As recently as five years ago, this lively and quaint Latino neighborhood was a run-down, high-crime area.
But in 1989, the city and a local association of merchants erected signs at Santa Fe and Bradford avenues naming the neighborhood Placita Santa Fe. A redevelopment effort was born.
Today, there are restaurants, markets, apartments and dozens of small businesses lining the streets.
Noon to 1: One constant in this neighborhood has been the Tlaquepaque restaurant. The Tlaquepaque (tell-AH-kay-PAH-kay) bakery and family restaurant, built in 1963, once served breakfast to fruit pickers who were headed for nearby orange groves. The orange groves are gone, but Tlaquepaque still opens each morning at 6.
Brunch time on Sunday is possibly the best time to visit this restaurant. There is an all-you-can-eat buffet that includes eggs, pancakes and sausage and also tacos, taquitos, rice, beans and menudo.
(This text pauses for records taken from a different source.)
{"formula": "amorphous Ge27Al16Sb21Se19Te17", "xc": "ML-r2SCAN+D3", "remark": "a learned potential made the glass", "estimated Eg excluding tail states [eV]": 1.30}
{"formula": "amorphous Y–Si–Sr–Ti–O (16.3 at.% Y, 11.3 at.% Si, 5.3 at.% Sr, 4.9 at.% Ti and 62.2 at.% O)", "xc": "ML-HSE", "remark": "a learned potential made the glass", "estimated band gap (tail states included) [eV]": 4.79}
{"formula": "amorphous Si58Al28Sr14 oxynitride with 33% N", "xc": "ML-HSE", "remark": "a learned potential made the glass", "estimated band gap (tail states included) [eV]": 4.40}
{"formula": "amorphous GeSbS (atomic ratio Ge:Sb:S = 19:4:77)", "xc": "ML-r2SCAN+D3", "remark": "a learned potential made the glass", "estimated Eg excluding tail states [eV]": 2.31}
{"formula": "amorphous Si–La–Mg–Ta–O (14.7 at.% Si, 12.5 at.% La, 8.3 at.% Mg, 2.3 at.% Ta and 62.2 at.% O)", "xc": "ML-HSE", "remark": "a learned potential made the glass", "estimated band gap (tail states included) [eV]": 5.56}
{"formula": "amorphous Mg–La–Si–Sr–O (28.2 at.% Mg, 11.8 at.% La, 3.2 at.% Si, 2.3 at.% Sr and 54.5 at.% O)", "xc": "ML-HSE", "remark": "a learned potential made the glass", "estimated band gap (tail states included) [eV]": 4.73}
{"formula": "amorphous Ge12Si11As11S63Se3", "xc": "ML-HSE", "remark": "a learned potential made the glass", "estimated Eg excluding tail states [eV]": 3.09}
{"formula": "amorphous Sc–Si–Sr–O–N (17.2 at.% Sc, 16.8 at.% Si, 6 at.% Sr, 49.2 at.% O and 10.8 at.% N)", "xc": "ML-r²SCAN", "remark": "a learned potential made the glass", "estimated band gap (tail states included) [eV]": 3.41}
{"formula": "amorphous Al–Si–Mg–Ti–O (23.85 at.% Al, 10.38 at.% Si, 3.46 at.% Mg, 0.77 at.% Ti and 61.54 at.% O)", "xc": "ML-r²SCAN", "remark": "a learned potential made the glass", "estimated band gap (tail states included) [eV]": 3.61}
{"formula": "amorphous Si–Ta–Mg–O (25.6 at.% Si, 4.7 at.% Ta, 3.4 at.% Mg and 66.3 at.% O)", "xc": "ML-HSE", "remark": "a learned potential made the glass", "estimated band gap (tail states included) [eV]": 5.07}
{"formula": "amorphous Ta–Al–La–Si–O (13.3 at.% Ta, 10.2 at.% Al, 7.5 at.% La, 3.1 at.% Si and 65.9 at.% O)", "xc": "ML-HSE", "remark": "a learned potential made the glass", "estimated band gap (tail states included) [eV]": 5.16}
{"formula": "amorphous Si–La–Mg–Ti–O–N (17.4 at.% Si, 11.2 at.% La, 10.3 at.% Mg, 2.5 at.% Ti, 42.2 at.% O and 16.4 at.% N)", "xc": "ML-HSE", "remark": "a learned potential made the glass", "estimated band gap (tail states included) [eV]": 3.79}
{"formula": "amorphous Si–Al–La–O–N (19.5 at.% Si, 11.5 at.% Al, 7.3 at.% La, 51.3 at.% O and 10.5 at.% N)", "xc": "ML-HSE", "remark": "a learned potential made the glass", "estimated band gap (tail states included) [eV]": 4.60}
{"formula": "amorphous Si–Sc–La–O–N (24 at.% Si, 9.5 at.% Sc, 4.6 at.% La, 47.7 at.% O and 14.2 at.% N)", "xc": "ML-HSE", "remark": "a learned potential made the glass", "estimated band gap (tail states included) [eV]": 4.50}
{"formula": "amorphous Si–La–O–N (33.2 at.% Si, 2.1 at.% La, 55 at.% O and 9.7 at.% N)", "xc": "ML-HSE", "remark": "a learned potential made the glass", "estimated band gap (tail states included) [eV]": 4.82}
{"formula": "amorphous Ge45S14Se41", "xc": "ML-HSE", "remark": "a learned potential made the glass", "estimated Eg excluding tail states [eV]": 2.04}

Estimates, from a fitted model

For each compound: ML-estimated ionization energy [electron volts]; ML-estimated characteristic Debye temperature [K]; ML-estimated microhardness [GPa]
K9Pr3Ga2Br24: 6.99, 150, 0.63
Pb5Se2I6: 6.00, 120, 0.47
Cs2BeF4: 7.92, 190, 1.3
Na3BAs2 (C2/c): 3.83, 220, 1.9
NiSbSe3: 5.51, 190, 2.0
Sc0.02Ar0.98: 12.44, 99, 0.33
CdI: 6.08, 120, 0.39
SCl2: 7.22, 150, 0.57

Learned estimates of DFT results for materials that may not exist.

Calculations on SrBaTe<sub>2</sub> (No. 14) with ML-r2SCAN+rVV10 yield a band-gap shift per unit pressure of -80 meV/GPa. With ML-r2SCAN, we obtain for Cs<sub>2</sub>Sr<sub>2</sub>(CO<sub>3</sub>)<sub>3</sub> (No. 199) an ω<sub>LO</sub>,max at Γ of 1526 cm^-1. Calculations on Li<sub>6</sub>Mg<sub>2</sub>Mn<sub>5</sub>O<sub>10</sub> (No. 8) with ML-r2SCAN+U yield a predicted a<sub>V</sub> (lowest direct gap) of -3.12 eV. Calculations on LaNPtCu (No. 38) with ML-r2SCAN yield a density of states at the Fermi level with spin-orbit coupling of 0.310 per eV per atom. With ML-r2SCAN+U and HSE06, we obtain for AlNiO(AsO<sub>4</sub>) (No. 2) an electronic polarizability of 9.1 Å³ per formula unit. Calculations on ZnAlAsTe (No. 160) with ML-r2SCAN+rVV10 and r2SCAN yield a longitudinal piezoelectric g constant maximised over direction of 9 mV m/N. With ML-r2SCAN, we obtain for Ni<sub>3</sub>Pd (No. 123) an elastic stiffness constant C<sub>66</sub> of 67.9 GPa. Calculations on Mg2BeUO6 (R3c) with ML-r2SCAN yield a splitting between the lowest and second-lowest conduction bands of 0.12 eV.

Values estimated by a neural network for known or invented materials.

With ML-r2SCAN+rVV10, we obtain for triclinic C₂₀H₃₄N₂DyO₁₀ in P1̄ an electron density of states mass of 12 m_e.

Calculations on trigonal FeTiTeO₆ in P3̄1c with ML-r2SCAN+U yield an electron density of states mass of 1.9 m_e.

Calculations on monoclinic CsWO₂(CO₃) in C2/m with ML-DFT (r2SCAN) yield an electron density of states mass of 4 m_e.

Calculations on tetragonal AgInTeSe in I4mm with ML-r2SCAN+rVV10 yield an electron density of states mass of 0.09 m_e.

With ML-r2SCAN+U, we obtain for Ca2NbGeO6 in P21/c an electron density of states mass of 3 m_e.

Calculations on tetragonal CdAl₂S₂O₂ in I4̄2m with ML-r2SCAN+rVV10 yield an electron density of states mass of 0.3 m_e.

With ML-DFT (r2SCAN), we obtain for orthorhombic RaTi₃Nb₄O₁₇ in Cmcm an electron density of states mass of 2.0 m_e.

Calculations on Ba3BiO3Cl3 in Pnma with ML-DFT (r2SCAN) yield an electron density of states mass of 7 m_e.

With ML-DFT (r2SCAN), we obtain for monoclinic YAgMo₂W₆I₆O₂₃ in P2₁/m an electron density of states mass of 3 m_e.

Calculations on C7H8N6O2S in P-1 with ML-r2SCAN+rVV10 yield an electron density of states mass of 7 m_e.

Calculations on PbCH5SBr3 in Pm with ML-DFT (r2SCAN) yield an electron density of states mass of 0.6 m_e.

Calculations on triclinic CuP₃H₁₆C₁₅O₂F in P1̄ with ML-r2SCAN+rVV10 yield an electron density of states mass of 9 m_e.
Ta3Nb6W [P21/m] by ML-DFT (r2SCAN) => transverse elastic wave velocity vt 1.9 km s⁻¹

# Estimates from a network trained on simulations for possibly hypothetical materials (not calculations)

When amorphous Fe90Ti10 oxide is calculated with ML-r2SCAN+rVV10 (remark: a learned potential made the glass), the formation energy is -2.2 eV/atom.
We ran ML-r2SCAN+rVV10 on amorphous Si98Ni2 oxynitride with 7% N (remark: a learned potential made the glass) and found that its formation energy is -2.8 eV/atom.
When As61S25Te14 glass is calculated with ML-r2SCAN+rVV10 (remark: a learned potential made the glass), the formation energy is 0.1 eV/atom.
When amorphous Hf70Sb24Nb6 oxide is calculated with ML-r2SCAN+rVV10 (remark: a learned potential made the glass), the formation energy is -3.1 eV/atom.
When In0.93Sc0.07O1.5 glass is calculated with ML-r2SCAN+rVV10 (remark: a learned potential made the glass), the formation energy is -1.9 eV/atom.
We ran ML-r2SCAN+rVV10 on Zr0.87Lu0.13OxNy glass (N/(N+O) = 0.4) (remark: a learned potential made the glass) and found that its formation energy is -2.8 eV/atom.
When Se24Si39Zr37 glass is calculated with ML-r2SCAN+rVV10 (remark: a learned potential made the glass), the formation energy is -0.8 eV/atom.
We ran ML-r2SCAN+rVV10 on Ge28S24Se48 glass (remark: a learned potential made the glass) and found that its formation energy is -0.2 eV/atom.
We ran ML-r2SCAN+rVV10 on Si0.68Al0.2Ge0.12O1.9 glass (remark: a learned potential made the glass) and found that its formation energy is -2.8 eV/atom.
When Si0.59Ta0.21Ge0.2O2.105 glass is calculated with ML-r2SCAN+rVV10 (remark: a learned potential made the glass), the formation energy is -2.7 eV/atom.
When Hf0.69Mg0.26Nb0.05O1.765 glass is calculated with ML-r2SCAN+rVV10 (remark: a learned potential made the glass), the formation energy is -3.5 eV/atom.
We ran ML-r2SCAN+rVV10 on amorphous Si76Na14B10 oxide (remark: a learned potential made the glass) and found that its formation energy is -2.9 eV/atom.
When amorphous Ge64Sb22S14 is calculated with ML-r2SCAN+rVV10 (remark: a learned potential made the glass), the formation energy is 0.1 eV/atom.
When amorphous Si69Ti16Al8W7 is calculated with ML-r2SCAN (remark: a learned potential made the glass), the formation energy is 0.0 eV/atom.
We ran ML-r2SCAN on non-crystalline Pt0.8P0.1Mo0.1 (remark: a learned potential made the glass) and found that its formation energy is -0.2 eV/atom.
We ran ML-r2SCAN on non-crystalline Al63B33Nb4 (remark: a learned potential made the glass) and found that its formation energy is 0.0 eV/atom.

Pa4VSe8 (C2/m) by ML-hybrid DFT (HSE06) -> predicted band gap 0.00 eV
According to ML-DFT (r2SCAN), In2O5Sb (P-1, triclinic) has an elastic constant C13 of 84 GPa.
ML estimates for real and hypothetical materials (not calculations):

Hf₇TeO₁₆ (C2)
functional: ML-DFT (r2SCAN)
bulk modulus: 188 GPa

SmY₂Sb₃O₁₂ (I4/m)
functional: ML-DFT (r2SCAN)
bulk modulus: 164 GPa

AcTa₂Al₆SnHg₂ (P2/m)
functional: ML-DFT (r2SCAN)
bulk modulus: 94 GPa

NiGaO3 (P-42m)
functional: ML-r²SCAN+U
bulk modulus: 208 GPa

Sr₅CaSb₄ (C2/m)
functional: ML-r²SCAN+rVV10
bulk modulus: 30.7 GPa

CuPtF₆ (P1̄)
functional: ML-r²SCAN+U
bulk modulus: 45.3 GPa

(NO)F·3HF (Cc)
functional: ML-r²SCAN+rVV10
bulk modulus: 18.4 GPa

Mg₅NiPd₄ (P4/mmm)
functional: ML-DFT (r2SCAN)
bulk modulus: 101 GPa

C₇H₁₂Cl₃NO₄S (P1̄)
functional: ML-r²SCAN+rVV10
bulk modulus: 13.2 GPa

BaCo₂Ge₂ (I4/mmm)
functional: ML-DFT (r2SCAN)
bulk modulus: 58 GPa

Ba₂PdAl₃Ge₄ (P4̄m2)
functional: ML-DFT (r2SCAN)
bulk modulus: 64 GPa

CuPd₃Co₈Ga₄ (R3̄m)
functional: ML-DFT (r2SCAN)
bulk modulus: 176 GPa

Ni₃₁ZnC₁₆ (I4̄3m)
functional: ML-DFT (r2SCAN)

Families dressed in Sunday best appear to linger over brunch to listen to the house band, Mariachi Tlaquepaque. It’s an eight-piece group with a sense of showmanship.
The price for brunch is $12.95 for adults, which includes champagne, and $5.95 each for children ages 2 to 10.
1 to 1:30: Across the street from Tlaquepaque is La Superior Ranch Market. It caters to cooks of Mexican cuisine, selling chilies in bulk and corn husks for tamales.
The market also sells Spanish-language comic books (Bugs Bunny), magazines (Cosmopolitan) and short novels.
1:30 to 2:30: This is a pretty neighborhood for a stroll. The downtown area, running along the two main avenues and beside the railroad tracks, is old-fashioned Southwest.
Two of my favorite buildings here are churches. The Iglesia del Nazareno is the older of the two buildings. A couple of the windows are broken, and its coat of yellow paint needs retouching. But the building has a charm nonetheless. Its stained-glass windows are blocky and simple, yet they are beautiful for just those reasons. As I walked by the church, a rooster crowed from a nearby yard, and I felt very far indeed from urban Orange County.
The Calvary Church, on the outskirts of Placita Santa Fe, is more modern, with its huge rose window and red clay roof.
2:30 to 3: As you cross Chapman Avenue in search of the Foster’s Freeze, be sure to take a quick look to your left. There’s an interesting water tower there painted red, white and blue. It proclaims Placentia an “All America City.”
All of this walking might have put you in mind of a cold drink or an ice cream cone. Foster’s has a variety of shakes, malts, floats, sundaes, banana splits and twisters. The ice cream is soft-serve, vanilla and chocolate only. But the number of toppings is practically endless.